“Did worthy people continue to be translated and taken up long after Enoch’s city?” Ensign, Jan. 1994, 53
Did worthy people continue to be translated and taken up long after Enoch’s city?
Monte S. Nyman, professor of ancient scripture, Brigham Young University. From the Pearl of Great Price and the Joseph Smith Translation of the Bible, we know that righteous people continued to be translated (taken from earth without tasting of death) after the city of Enoch was taken up.
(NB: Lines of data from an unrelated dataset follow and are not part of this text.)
Simulation summary

crystal, case, theory, remark, result
a-InGaZnO4, "Zn atom (bonded to 4 O; 3.55 Å from the defect) at an O vacancy (charge 0; the missing O was bonded to 3 In and 1 Zn; nearest metals Zn at 1.6 Å, In at 2.0 Å, In at 2.3 Å, In at 2.5 Å and Zn at 3.0 Å)", r2SCAN, not checked against measurements; a learned potential made the glass; with the core hole its sign may differ, initial-state Zn 1s binding-energy shift (relative to its element's mean in the defect-free film) 0.47 eV; initial-state Zn 1s binding-energy shift (relative to the same atom without the defect) -0.02 eV
"amorphous mixed oxide of indium, gallium and zinc in the atomic proportions 3:1:1", "Zn atom (bonded to 4 O; 2.98 Å from the defect) at interstitial H (charge -1; as H on metal; nearest metals In at 1.9 Å, In at 1.9 Å, Ga at 2.7 Å, Zn at 3.0 Å and Zn at 3.0 Å)", r2SCAN, "not checked against measurements; a learned potential made the glass; usually not the lowest form at this charge; includes a lasting rearrangement of the glass; without the cell's charged background, about 0.2 eV higher per unit of positive charge; with the core hole its sign may differ", initial-state Zn 1s binding-energy shift (relative to its element's mean in the defect-free film) -0.15 eV; initial-state Zn 1s binding-energy shift (relative to the same atom without the defect) -0.01 eV
a-GaZnO (Ga:Zn = 1:5), "Zn atom (bonded to 4 O; 3.69 Å from the defect) at interstitial H (charge -1; as a hydroxyl; nearest metals Zn at 2.5 Å, Zn at 2.6 Å, Zn at 2.7 Å, Zn at 3.0 Å and Zn at 3.0 Å)", r2SCAN, "not checked against measurements; a learned potential made the glass; it may ionize in a larger cell; metals trap two of the electrons, and in HSE06 such forms are almost never as stable as charge +1; without the cell's charged background, about 0.2 eV higher per unit of positive charge; with the core hole its sign may differ", initial-state Zn 1s binding-energy shift (relative to its element's mean in the defect-free film) 0.01 eV; initial-state Zn 1s binding-energy shift (relative to the same atom without the defect) 0.03 eV
"amorphous mixed oxide of indium, gallium and zinc in the atomic proportions 1:1:2", "Zn atom (bonded to 4 O; to 5 O without the defect; 2.42 Å from the defect) at an O vacancy (charge +2; the missing O was bonded to 1 In, 1 Ga and 2 Zn; nearest metals Zn at 2.4 Å, In at 2.5 Å, Zn at 2.7 Å, Zn at 2.9 Å and Ga at 3.0 Å)", r2SCAN, "not checked against measurements; a learned potential made the glass; includes a lasting rearrangement of the glass; without the cell's charged background, about 0.2 eV higher per unit of positive charge; with the core hole its sign may differ", initial-state Zn 1s binding-energy shift (relative to its element's mean in the defect-free film) 0.45 eV; initial-state Zn 1s binding-energy shift (relative to the same atom without the defect) 0.64 eV
a-InZnO (In:Zn = 5:1), "Zn atom (neighbours O at 1.87, 1.95, 2.01 and 2.08 Å; nearest metal In at 2.97 Å), defect-free, quenched sample 2", r2SCAN, not checked against measurements; a learned potential made the glass, initial-state Zn 1s binding-energy shift (relative to its element's mean in the defect-free film) -0.34 eV
"amorphous mixed oxide of indium, gallium and zinc in the atomic proportions 2:1:2", "Zn atom (bonded to 3 O; to 4 O without the defect; 2.68 Å from the defect) at interstitial H (charge -1; as a hydroxyl; nearest metals Ga at 2.5 Å, Ga at 2.6 Å, Zn at 2.7 Å, Zn at 2.7 Å and Zn at 3.0 Å)", r2SCAN, "not checked against measurements; a learned potential made the glass; it may ionize in a larger cell; metals trap two of the electrons, and in HSE06 such forms are almost never as stable as charge +1; includes a lasting rearrangement of the glass; without the cell's charged background, about 0.2 eV higher per unit of positive charge; with the core hole its sign may differ", initial-state Zn 1s binding-energy shift (relative to its element's mean in the defect-free film) 0.43 eV; initial-state Zn 1s binding-energy shift (relative to the same atom without the defect) 0.88 eV
"amorphous mixed oxide of indium, gallium and zinc in the atomic proportions 4:2:3", "Zn atom (bonded to 5 O; 2.95 Å from the defect) at interstitial H (charge -1; as a hydroxyl; nearest metals In at 2.6 Å, In at 2.8 Å, Zn at 2.8 Å, In at 2.9 Å and Zn at 3.0 Å)", r2SCAN, "not checked against measurements; a learned potential made the glass; it may ionize in a larger cell; metals trap two of the electrons, and in HSE06 such forms are almost never as stable as charge +1; without the cell's charged background, about 0.2 eV higher per unit of positive charge; with the core hole its sign may differ", initial-state Zn 1s binding-energy shift (relative to its element's mean in the defect-free film) -0.15 eV; initial-state Zn 1s binding-energy shift (relative to the same atom without the defect) -0.05 eV
"amorphous mixed oxide of indium, gallium and zinc in the atomic proportions 3:1:2", "Zn atom (neighbours O at 2.00, 2.01 and 2.02 Å; H at 1.66 Å; nearest metal Ga at 3.06 Å; 1.66 Å from the defect) at an O vacancy holding one H (charge +1; as H on metal; the missing O was bonded to 3 In and 1 Zn; nearest metals Zn at 1.8 Å, In at 2.1 Å, In at 2.5 Å, In at 2.6 Å and Zn at 3.6 Å)", r2SCAN, "not checked against measurements; a learned potential made the glass; without the cell's charged background, about 0.2 eV higher per unit of positive charge; with the core hole its sign may differ", initial-state Zn 1s binding-energy shift (relative to its element's mean in the defect-free film) 0.48 eV; initial-state Zn 1s binding-energy shift (relative to the same atom without the defect) 0.65 eV
"amorphous mixed oxide of indium, gallium and zinc in the atomic proportions 2:2:1", "Zn atom (bonded to 4 O; 2.44 Å from the defect) at interstitial H (charge -1; as a hydroxyl; nearest metals Ga at 2.4 Å, Zn at 2.4 Å, Ga at 2.6 Å, In at 2.8 Å and Zn at 2.9 Å)", r2SCAN, "not checked against measurements; a learned potential made the glass; it may ionize in a larger cell; metals trap two of the electrons, and in HSE06 such forms are almost never as stable as charge +1; without the cell's charged background, about 0.2 eV higher per unit of positive charge; with the core hole its sign may differ", initial-state Zn 1s binding-energy shift (relative to its element's mean in the defect-free film) 0.34 eV; initial-state Zn 1s binding-energy shift (relative to the same atom without the defect) 0.45 eV
"amorphous mixed oxide of indium, gallium and zinc in the atomic proportions 1:2:1", "Zn atom (bonded to 5 O; 2.48 Å from the defect) at interstitial H (charge -1; as a hydroxyl; nearest metals Ga at 2.4 Å, Zn at 2.5 Å, Zn at 2.5 Å, In at 2.6 Å and Ga at 2.8 Å)", r2SCAN, "not checked against measurements; a learned potential made the glass; metals trap two of the electrons, and in HSE06 such forms are almost never as stable as charge +1; without the cell's charged background, about 0.2 eV higher per unit of positive charge; with the core hole its sign may differ", initial-state Zn 1s binding-energy shift (relative to its element's mean in the defect-free film) -0.13 eV; initial-state Zn 1s binding-energy shift (relative to the same atom without the defect) 0.01 eV
"amorphous mixed oxide of indium, gallium and zinc in the atomic proportions 1:3:6", "Zn atom (bonded to 4 O; 3.71 Å from the defect) at interstitial H (charge -1; as H on metal; nearest metals Ga at 1.6 Å, Zn at 2.1 Å, In at 2.7 Å, Zn at 3.2 Å and Ga at 3.3 Å)", r2SCAN, "not checked against measurements; a learned potential made the glass; usually not the lowest form at this charge; includes a lasting rearrangement of the glass; without the cell's charged background, about 0.2 eV higher per unit of positive charge; with the core hole its sign may differ", initial-state Zn 1s binding-energy shift (relative to its element's mean in the defect-free film) -0.23 eV; initial-state Zn 1s binding-energy shift (relative to the same atom without the defect) -0.03 eV
a-InZnO (In:Zn = 1:3), "Zn atom (bonded to 4 O; to 5 O without the defect; 2.07 Å from the defect) at an O vacancy (charge 0; the missing O was bonded to 1 In and 3 Zn; nearest metals Zn at 1.7 Å, In at 1.9 Å, Zn at 2.1 Å, Zn at 2.4 Å and Zn at 3.2 Å)", r2SCAN, not checked against measurements; a learned potential made the glass; it may ionize in a larger cell; with the core hole its sign may differ, initial-state Zn 1s binding-energy shift (relative to its element's mean in the defect-free film) 0.32 eV; initial-state Zn 1s binding-energy shift (relative to the same atom without the defect) 0.77 eV
amorphous In-Zn oxide (In:Zn = 1:2), "Zn atom (bonded to 4 O and 1 H; to 4 O without the defect; 1.84 Å from the defect) at interstitial H (charge -1; as H on metal; nearest metals Zn at 1.6 Å, Zn at 1.8 Å, Zn at 2.3 Å, Zn at 3.1 Å and In at 3.3 Å)", r2SCAN, "not checked against measurements; a learned potential made the glass; usually not the lowest form at this charge; includes a lasting rearrangement of the glass; without the cell's charged background, about 0.2 eV higher per unit of positive charge; with the core hole its sign may differ", initial-state Zn 1s binding-energy shift (relative to its element's mean in the defect-free film) -0.06 eV; initial-state Zn 1s binding-energy shift (relative to the same atom without the defect) 0.06 eV
a-GaZnO (Ga:Zn = 1:1), "Zn atom (bonded to 4 O; 3.76 Å from the defect) at interstitial H (charge +1; as a hydroxyl; nearest metals Zn at 2.3 Å, Zn at 2.4 Å, Zn at 2.5 Å, Zn at 2.8 Å and Zn at 3.2 Å)", r2SCAN, "not checked against measurements; a learned potential made the glass; without the cell's charged background, about 0.2 eV higher per unit of positive charge; with the core hole its sign may differ", initial-state Zn 1s binding-energy shift (relative to its element's mean in the defect-free film) -0.27 eV; initial-state Zn 1s binding-energy shift (relative to the same atom without the defect) 0.07 eV
amorphous In-Ga-Zn oxide (In:Ga:Zn = 1:3:2), "Zn atom (bonded to 4 O; 3.98 Å from the defect) at an O vacancy (charge 0; the missing O was bonded to 1 In, 1 Ga and 2 Zn; nearest metals Ga at 1.5 Å, Zn at 1.5 Å, Zn at 2.3 Å, In at 2.7 Å and Ga at 3.4 Å)", r2SCAN, not checked against measurements; a learned potential made the glass; with the core hole its sign may differ, initial-state Zn 1s binding-energy shift (relative to its element's mean in the defect-free film) -0.12 eV; initial-state Zn 1s binding-energy shift (relative to the same atom without the defect) 0.11 eV
a-GaZnO (Ga:Zn = 1:2), "Zn atom (bonded to 4 O; 2.93 Å from the defect) at an O vacancy (charge 0; the missing O was bonded to 2 Ga and 1 Zn; nearest metals Ga at 1.6 Å, Ga at 1.6 Å, Zn at 2.9 Å, Zn at 3.4 Å and Zn at 3.4 Å)", r2SCAN, not checked against measurements; a learned potential made the glass; includes a lasting rearrangement of the glass; with the core hole its sign may differ, initial-state Zn 1s binding-energy shift (relative to its element's mean in the defect-free film) 0.14 eV; initial-state Zn 1s binding-energy shift (relative to the same atom without the defect) 0.03 eV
LDA gives a 5-layer stack of BN in Ab Ca Ac Cb Bc stacking (sites lettered from the bottom, anions in capitals) (remark: not checked against measurements) a perpendicular separation of neighbouring atomic planes across the gap between layers 1 and 2 from the bottom of 3.223 Å, a perpendicular separation of neighbouring atomic planes across the gap between layers 2 and 3 from the bottom of 3.248 Å, a perpendicular separation of neighbouring atomic planes across the gap between layers 3 and 4 from the bottom of 3.229 Å and a perpendicular separation of neighbouring atomic planes across the gap between layers 4 and 5 from the bottom of 3.253 Å.
LDA predicts that a 5-layer stack of WS2 in AbA BaB CbC BaB AbA stacking (sites lettered from the bottom, anions in capitals) (remark: not checked against measurements) has a perpendicular separation of neighbouring atomic planes across the gap between layers 1 and 2 from the bottom of 2.948 Å, a perpendicular separation of neighbouring atomic planes across the gap between layers 2 and 3 from the bottom of 2.942 Å, a perpendicular separation of neighbouring atomic planes across the gap between layers 3 and 4 from the bottom of 2.942 Å and a perpendicular separation of neighbouring atomic planes across the gap between layers 4 and 5 from the bottom of 2.948 Å.
LDA predicts that a 4-layer-thick WSe2 film with an AbA–CaC–AcA–CaC stacking pattern (sites lettered from the bottom, anions in capitals) (remark: not checked against measurements) has a perpendicular separation of neighbouring atomic planes across the gap between layers 1 and 2 from the bottom of 3.085 Å, a perpendicular separation of neighbouring atomic planes across the gap between layers 2 and 3 from the bottom of 3.074 Å and a perpendicular separation of neighbouring atomic planes across the gap between layers 3 and 4 from the bottom of 3.067 Å.
optB86b-vdW predicts that a 3-layer stack of H-MoTe2 in AbA BaB AbA stacking (sites lettered from the bottom, anions in capitals) (remark: not checked against measurements) has a perpendicular separation of neighbouring atomic planes across the gap between layers 1 and 2 from the bottom of 3.409 Å and a perpendicular separation of neighbouring atomic planes across the gap between layers 2 and 3 from the bottom of 3.409 Å.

crystal  symmetry  system  functional  remark  formation energy [eV]
Nb₆Mo₅Ge  C2/m, #12  neutral point defect Ge_Mo (site 2 of 3), 24-atom cell, μi = μi(pure element)  DFT-PBEsol  -  -0.1
Ti2Nb2CN3  P4mm  neutral C-on-N antisite (site 3 of 3), 32-atom cell, from the pure elements  hybrid DFT (HSE06)  doubtful: it includes the strain energy of another functional's geometry  0.6
Ti₄WGe₃  C2/c, #15  neutral point defect Va_Ge (next to 2 Ge and 8 Ti), 32-atom cell, μi = μi(pure element)  PET-OMAD-S (machine-learned potential)  -  2.9
NaTaN₂  I4̄2d, #122  neutral point defect Va_N, 32-atom cell, μi = μi(pure element)  MACE-MPA-0 (machine-learned potential)  -  3.3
G0W0@r²SCAN run on titanium nickel hydride TiNiH3 in Cmcm finished: inelastic lifetime τ of 2 eV electrons in the G0W0 approximation = 2.5 fs, G0W0 electron inelastic mean free path at 2 eV = 0.5 nm, G0W0 electron inelastic mean free path at 5 eV = 0.2 nm, inelastic lifetime τ of 2 eV holes in the G0W0 approximation = 4.4 fs, hole IMFP at 2 eV (G0W0) = 0.6 nm
G0W0@r²SCAN run on Au6Sn5 in C2/c, start: r²SCAN finished: inelastic lifetime τ of 2 eV electrons in the G0W0 approximation = 12.9 fs, G0W0 electron inelastic mean free path at 2 eV = 8.4 nm, inelastic lifetime τ of 2 eV holes in the G0W0 approximation = 11.4 fs, hole IMFP at 2 eV (G0W0) = 5.9 nm, G0W0 electron inelastic mean free path at 5 eV = 1.2 nm
G0W0@r²SCAN run on Ag-Hg compound AgHg3 in Pm-3m finished: inelastic lifetime τ of 2 eV electrons in the G0W0 approximation = 12.0 fs, G0W0 electron inelastic mean free path at 2 eV = 16.3 nm, G0W0 electron inelastic mean free path at 5 eV = 3.9 nm, inelastic lifetime τ of 2 eV holes in the G0W0 approximation = 9.3 fs, hole IMFP at 2 eV (G0W0) = 9.4 nm
G0W0@r²SCAN run on AsTe2 in P-3m1 finished: inelastic lifetime τ of 2 eV electrons in the G0W0 approximation = 9.3 fs, G0W0 electron inelastic mean free path at 2 eV = 11.4 nm, G0W0 electron inelastic mean free path at 5 eV = 2.4 nm, inelastic lifetime τ of 2 eV holes in the G0W0 approximation = 6.2 fs, hole IMFP at 2 eV (G0W0) = 8.1 nm
G0W0@r²SCAN run on HfTaN2 in P4/mmm finished: inelastic lifetime τ of 2 eV electrons in the G0W0 approximation = 6.1 fs, G0W0 electron inelastic mean free path at 2 eV = 4.2 nm, G0W0 electron inelastic mean free path at 5 eV = 1.2 nm, inelastic lifetime τ of 2 eV holes in the G0W0 approximation = 5.0 fs, hole IMFP at 2 eV (G0W0) = 5.2 nm
G0W0@r²SCAN run on Mn-Fe-Ni compound Mn2Fe3Ni3 in P-4m2, start: r²SCAN finished: inelastic lifetime τ of 2 eV electrons in the G0W0 approximation = 4.1 fs, G0W0 electron inelastic mean free path at 2 eV = 1.5 nm, inelastic lifetime τ of 2 eV holes in the G0W0 approximation = 6.7 fs, hole IMFP at 2 eV (G0W0) = 0.8 nm, G0W0 electron inelastic mean free path at 5 eV = 0.9 nm, majority-to-minority spin ratio of the inelastic mean free path of 2 eV electrons in the G₀W₀ approximation = 26.1
G0W0@r²SCAN run on aurostibite (AuSb2), start: r²SCAN finished: inelastic lifetime τ of 2 eV electrons in the G0W0 approximation = 8.0 fs, G0W0 electron inelastic mean free path at 2 eV = 3.9 nm, inelastic lifetime τ of 2 eV holes in the G0W0 approximation = 8.3 fs, hole IMFP at 2 eV (G0W0) = 5.0 nm, G0W0 electron inelastic mean free path at 5 eV = 1.4 nm
G0W0@r²SCAN run on AuHgCd in P3m1 finished: inelastic lifetime τ of 2 eV electrons in the G0W0 approximation = 14.6 fs, G0W0 electron inelastic mean free path at 2 eV = 17.7 nm, G0W0 electron inelastic mean free path at 5 eV = 4.7 nm, inelastic lifetime τ of 2 eV holes in the G0W0 approximation = 11.3 fs, hole IMFP at 2 eV (G0W0) = 12.1 nm
G0W0@r²SCAN run on mercury tin arsenide HgSn2As2 in R-3m finished: inelastic lifetime τ of 2 eV electrons in the G0W0 approximation = 11.3 fs, G0W0 electron inelastic mean free path at 2 eV = 9.2 nm, G0W0 electron inelastic mean free path at 5 eV = 2.1 nm, inelastic lifetime τ of 2 eV holes in the G0W0 approximation = 5.1 fs, hole IMFP at 2 eV (G0W0) = 4.4 nm
G0W0@r²SCAN run on Y-Mg-Ag compound Y2MgAg6 in I4/mmm, start: r²SCAN finished: inelastic lifetime τ of 2 eV electrons in the G0W0 approximation = 5.9 fs, G0W0 electron inelastic mean free path at 2 eV = 2.3 nm, inelastic lifetime τ of 2 eV holes in the G0W0 approximation = 6.0 fs, hole IMFP at 2 eV (G0W0) = 3.6 nm, G0W0 electron inelastic mean free path at 5 eV = 0.8 nm
G0W0@r²SCAN run on Ba2YGa in Cmcm, start: r²SCAN finished: inelastic lifetime τ of 2 eV electrons in the G0W0 approximation = 2.3 fs, G0W0 electron inelastic mean free path at 2 eV = 0.5 nm, inelastic lifetime τ of 2 eV holes in the G0W0 approximation = 1.3 fs, hole IMFP at 2 eV (G0W0) = 0.5 nm, G0W0 electron inelastic mean free path at 5 eV = 0.2 nm
G0W0@r²SCAN run on Ag-Zn compound AgZn3 in P-6m2 finished: inelastic lifetime τ of 2 eV electrons in the G0W0 approximation = 24.5 fs, G0W0 electron inelastic mean free path at 2 eV = 30.2 nm, G0W0 electron inelastic mean free path at 5 eV = 6.0 nm, inelastic lifetime τ of 2 eV holes in the G0W0 approximation = 13.7 fs, hole IMFP at 2 eV (G0W0) = 17.5 nm
G0W0@r²SCAN run on ZrTi2 in C2/m, start: r²SCAN finished: inelastic lifetime τ of 2 eV electrons in the G0W0 approximation = 2.7 fs, G0W0 electron inelastic mean free path at 2 eV = 0.7 nm, inelastic lifetime τ of 2 eV holes in the G0W0 approximation = 2.8 fs, hole IMFP at 2 eV (G0W0) = 0.7 nm, G0W0 electron inelastic mean free path at 5 eV = 0.3 nm
G0W0@r²SCAN run on Ag-Zn-Ga compound Ag3Zn2Ga in P-3m1 finished: inelastic lifetime τ of 2 eV electrons in the G0W0 approximation = 18.6 fs, G0W0 electron inelastic mean free path at 2 eV = 19.9 nm, G0W0 electron inelastic mean free path at 5 eV = 4.3 nm, inelastic lifetime τ of 2 eV holes in the G0W0 approximation = 13.9 fs, hole IMFP at 2 eV (G0W0) = 14.8 nm
G0W0@r²SCAN run on W-Mo compound WMo3 in Fm-3m finished: inelastic lifetime τ of 2 eV electrons in the G0W0 approximation = 12.3 fs, G0W0 electron inelastic mean free path at 2 eV = 6.1 nm, G0W0 electron inelastic mean free path at 5 eV = 1.6 nm, inelastic lifetime τ of 2 eV holes in the G0W0 approximation = 14.6 fs, hole IMFP at 2 eV (G0W0) = 7.5 nm
G0W0@r²SCAN run on GeTaS3 in Pnma, start: r²SCAN finished: inelastic lifetime τ of 2 eV electrons in the G0W0 approximation = 3.4 fs, G0W0 electron inelastic mean free path at 2 eV = 0.7 nm, inelastic lifetime τ of 2 eV holes in the G0W0 approximation = 4.4 fs, hole IMFP at 2 eV (G0W0) = 1.1 nm, G0W0 electron inelastic mean free path at 5 eV = 0.4 nm
G0W0@r²SCAN run on KY2CCl2 in P6_3/mmc, start: r²SCAN finished: inelastic lifetime τ of 2 eV electrons in the G0W0 approximation = 3.4 fs, G0W0 electron inelastic mean free path at 2 eV = 1.0 nm, inelastic lifetime τ of 2 eV holes in the G0W0 approximation = 6.7 fs, hole IMFP at 2 eV (G0W0) = 0.8 nm, G0W0 electron inelastic mean free path at 5 eV = 0.4 nm
G0W0@r²SCAN run on Pd-In-Sn compound Pd2InSn in Fm-3m finished: inelastic lifetime τ of 2 eV electrons in the G0W0 approximation = 13.0 fs, G0W0 electron inelastic mean free path at 2 eV = 14.0 nm, G0W0 electron inelastic mean free path at 5 eV = 3.7 nm, inelastic lifetime τ of 2 eV holes in the G0W0 approximation = 13.7 fs, hole IMFP at 2 eV (G0W0) = 6.4 nm
G0W0@r²SCAN run on Mg-Au-Zn compound MgAu4Zn3 in R-3m, start: r²SCAN finished: inelastic lifetime τ of 2 eV electrons in the G0W0 approximation = 21.0 fs, G0W0 electron inelastic mean free path at 2 eV = 25.9 nm, inelastic lifetime τ of 2 eV holes in the G0W0 approximation = 14.6 fs, hole IMFP at 2 eV (G0W0) = 15.1 nm, G0W0 electron inelastic mean free path at 5 eV = 4.5 nm
G0W0@r²SCAN run on scandium telluride ScTe in P-6m2 finished: inelastic lifetime τ of 2 eV electrons in the G0W0 approximation = 3.3 fs, G0W0 electron inelastic mean free path at 2 eV = 0.8 nm, G0W0 electron inelastic mean free path at 5 eV = 0.7 nm, inelastic lifetime τ of 2 eV holes in the G0W0 approximation = 12.1 fs, hole IMFP at 2 eV (G0W0) = 3.9 nm
G0W0@r²SCAN run on Li-Pt-In compound Li3Pt2In3 in P-4m2 finished: inelastic lifetime τ of 2 eV electrons in the G0W0 approximation = 9.6 fs, G0W0 electron inelastic mean free path at 2 eV = 8.3 nm, G0W0 electron inelastic mean free path at 5 eV = 2.0 nm, inelastic lifetime τ of 2 eV holes in the G0W0 approximation = 7.5 fs, hole IMFP at 2 eV (G0W0) = 4.5 nm
G0W0@r²SCAN run on tin antimonide SnSb4 in R-3m finished: inelastic lifetime τ of 2 eV electrons in the G0W0 approximation = 9.7 fs, G0W0 electron inelastic mean free path at 2 eV = 13.5 nm, G0W0 electron inelastic mean free path at 5 eV = 2.9 nm, inelastic lifetime τ of 2 eV holes in the G0W0 approximation = 8.5 fs, hole IMFP at 2 eV (G0W0) = 9.2 nm
G0W0@r²SCAN run on Mg-Hg compound MgHg3 in Pm-3m finished: inelastic lifetime τ of 2 eV electrons in the G0W0 approximation = 11.7 fs, G0W0 electron inelastic mean free path at 2 eV = 18.0 nm, G0W0 electron inelastic mean free path at 5 eV = 3.4 nm, inelastic lifetime τ of 2 eV holes in the G0W0 approximation = 9.5 fs, hole IMFP at 2 eV (G0W0) = 11.1 nm
G0W0@r²SCAN run on In-Bi compound In5Bi3 in I4/mcm finished: inelastic lifetime τ of 2 eV electrons in the G0W0 approximation = 11.3 fs, G0W0 electron inelastic mean free path at 2 eV = 7.6 nm, G0W0 electron inelastic mean free path at 5 eV = 1.5 nm, inelastic lifetime τ of 2 eV holes in the G0W0 approximation = 5.4 fs, hole IMFP at 2 eV (G0W0) = 3.7 nm
G0W0@r²SCAN run on Sc-Mo compound Sc4Mo3 in R-3, start: r²SCAN finished: inelastic lifetime τ of 2 eV electrons in the G0W0 approximation = 3.9 fs, G0W0 electron inelastic mean free path at 2 eV = 0.6 nm, inelastic lifetime τ of 2 eV holes in the G0W0 approximation = 4.1 fs, hole IMFP at 2 eV (G0W0) = 0.5 nm, G0W0 electron inelastic mean free path at 5 eV = 0.2 nm
G0W0@r²SCAN run on Ti-Ni-Pd compound TiNiPd2 in Cmcm, start: r²SCAN finished: inelastic lifetime τ of 2 eV electrons in the G0W0 approximation = 4.1 fs, G0W0 electron inelastic mean free path at 2 eV = 1.1 nm, inelastic lifetime τ of 2 eV holes in the G0W0 approximation = 6.9 fs, hole IMFP at 2 eV (G0W0) = 1.1 nm, G0W0 electron inelastic mean free path at 5 eV = 0.9 nm
G0W0@r²SCAN run on C15 ZrCr2, start: r²SCAN finished: inelastic lifetime τ of 2 eV electrons in the G0W0 approximation = 6.8 fs, G0W0 electron inelastic mean free path at 2 eV = 1.5 nm, inelastic lifetime τ of 2 eV holes in the G0W0 approximation = 3.8 fs, hole IMFP at 2 eV (G0W0) = 0.7 nm, G0W0 electron inelastic mean free path at 5 eV = 0.6 nm
G0W0@r²SCAN run on lead zirconium sulfide PbZr4S7 in R-3m, start: r²SCAN finished: inelastic lifetime τ of 2 eV electrons in the G0W0 approximation = 2.4 fs, G0W0 electron inelastic mean free path at 2 eV = 0.9 nm, inelastic lifetime τ of 2 eV holes in the G0W0 approximation = 9.8 fs, hole IMFP at 2 eV (G0W0) = 3.3 nm, G0W0 electron inelastic mean free path at 5 eV = 0.5 nm
G0W0@r²SCAN run on Ag-Cd-In compound Ag3Cd2In in P2/c, start: r²SCAN finished: inelastic lifetime τ of 2 eV electrons in the G0W0 approximation = 17.3 fs, G0W0 electron inelastic mean free path at 2 eV = 17.6 nm, inelastic lifetime τ of 2 eV holes in the G0W0 approximation = 13.3 fs, hole IMFP at 2 eV (G0W0) = 14.8 nm, G0W0 electron inelastic mean free path at 5 eV = 4.2 nm
G0W0@r²SCAN run on Cs2YBi in Cmcm, start: r²SCAN finished: inelastic lifetime τ of 2 eV electrons in the G0W0 approximation = 2.0 fs, G0W0 electron inelastic mean free path at 2 eV = 0.6 nm, inelastic lifetime τ of 2 eV holes in the G0W0 approximation = 4.5 fs, hole IMFP at 2 eV (G0W0) = 1.0 nm, G0W0 electron inelastic mean free path at 5 eV = 0.2 nm
G0W0@r²SCAN run on Sr-Ca-Ga compound SrCaGa4 in P6/mmm finished: inelastic lifetime τ of 2 eV electrons in the G0W0 approximation = 5.1 fs, G0W0 electron inelastic mean free path at 2 eV = 3.5 nm, G0W0 electron inelastic mean free path at 5 eV = 0.9 nm, inelastic lifetime τ of 2 eV holes in the G0W0 approximation = 2.4 fs, hole IMFP at 2 eV (G0W0) = 1.8 nm
G0W0@r²SCAN run on Al2Si in P63/mmc finished: inelastic lifetime τ of 2 eV electrons in the G0W0 approximation = 12.4 fs, G0W0 electron inelastic mean free path at 2 eV = 16.4 nm, G0W0 electron inelastic mean free path at 5 eV = 3.3 nm, inelastic lifetime τ of 2 eV holes in the G0W0 approximation = 9.6 fs, hole IMFP at 2 eV (G0W0) = 12.1 nm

In Moses we read of a vision shown to Enoch of all the nations of the earth after Zion was taken up into heaven. (See Moses 7:23.) He was shown the power of Satan that was upon the earth, with angels descending and warning the inhabitants of the earth (see Moses 7:24–26); and “Enoch beheld angels descending out of heaven, bearing testimony of the Father and Son; and the Holy Ghost fell on many, and they were caught up by the powers of heaven into Zion.” (Moses 7:27).
In the JST, we read of the days of Melchizedek, who “was ordained an high priest after the order of the covenant which God made with Enoch.” In referring to Enoch’s day, it is recorded that this priesthood was after the order of the Son of God and gave men power to control the earth and its elements by the will of God. (JST, Gen. 14:27; see also JST, Gen. 14:28–31.) Through this priesthood, “men having this faith, coming up unto this order of God, were translated and taken up into heaven.” (JST, Gen. 14:32.)
Returning to the days of Melchizedek, it is stated that “his people wrought righteousness, and obtained heaven, and sought for the city of Enoch which God had before taken, separating it from the earth, having reserved it unto the latter days, or the end of the world.” (JST, Gen. 14:34.)
Thus we have two witnesses to the translation of individuals between the days of Enoch and the flood as well as a declaration that the doctrine of translation of righteous men continued even after the flood, in the days of Melchizedek.